A key NATO ally in the Middle East is now closer than ever to 'one-man rule'
"The early termination of my four-year term is not my choice, but the result of necessity," said Davutoglu, who previously served as Turkey's minister of foreign affairs from 2009 to 2014, in his resignation speech Thursday.
Many analysts have perceived that admission as confirmation of the political and ideological battle that has been brewing in the upper ranks of the dominant Justice and Development Party (AKP) since Davutoglu succeeded Erdogan as the party's leader in August 2014.
"This fight has been brewing for some time," Steven Cook, a senior fellow for Middle East and Africa studies at the Council on Foreign Relations, told Business Insider on Thursday. "Erdogan has been looking for a way to push Davutoglu aside."
Davutoglu's "ambivalence" about a proposed change to Turkey's constitution that would "formalize the powerful role of the president that Erdogan has forged" contributed significantly to the tension that ultimately forced Davutoglu's hand, Cook said.
He added: "I don't recall an episode like this before, though of course there were four coups in Turkey. This is significantly different, however."

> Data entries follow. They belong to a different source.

melt-quenched amorphous Ga0.58Al0.29W0.08Sn0.05Ox by ML-r2SCAN+rVV10 (remark: a learned potential made the glass) => Young's modulus 114 GPa
Sr in Rh at 550 K by ML-DFT-r2SCAN => grain boundary segregation free energy -1.85 eV
Pa2Sn4O9 (space group C2/m, no. 12), (110) surface plane, from the bulk band edges by ML-DFT-HSE06 => ionization energy 5.44 eV
1L antimonene supported on IrO2(110) by ML-r2SCAN+rVV10 with HSE06 band edges (remark: this method failed a lab check) => Schottky barrier Φn 0.81 eV
Ti5Ni6Al (space group Cmmm) by ML-DFT-r2SCAN => ΔEf -0.43 eV per atom
AlCo6Ni6Mo (space group P-3m1) by ML-DFT-r2SCAN => bare plasma frequency ωpl 3.26 eV
C15H11ClO4 (space group P-1, no. 2) by ML-r2SCAN+rVV10 => mh* 9.2 m_0
amorphous Bi65Y35 oxide by ML-r2SCAN with HSE06's shift (remark: a learned potential made the glass; this method failed a lab check) => estimated Tauc gap energy ET 3.18 eV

"Never before in this system has one person amassed so much power in his hands as Erdogan has," Soner Cagaptay, director of the Turkish Research Program at the Washington Institute for Near East Policy,told the Washington Post on Thursday.If he continues down this path, Cagaptay said, "it will render the country so brittle politically that when Erdogan leaves office one day, there will be nearly no institutions left standing to keep the country together."
Aaron Stein, an expert on Turkey and senior fellow at the Atlantic Council, said that the executive presidential system Erdogan has been pushing for ever since he ascended to the presidency in 2014 "is not comparable to anything in the west."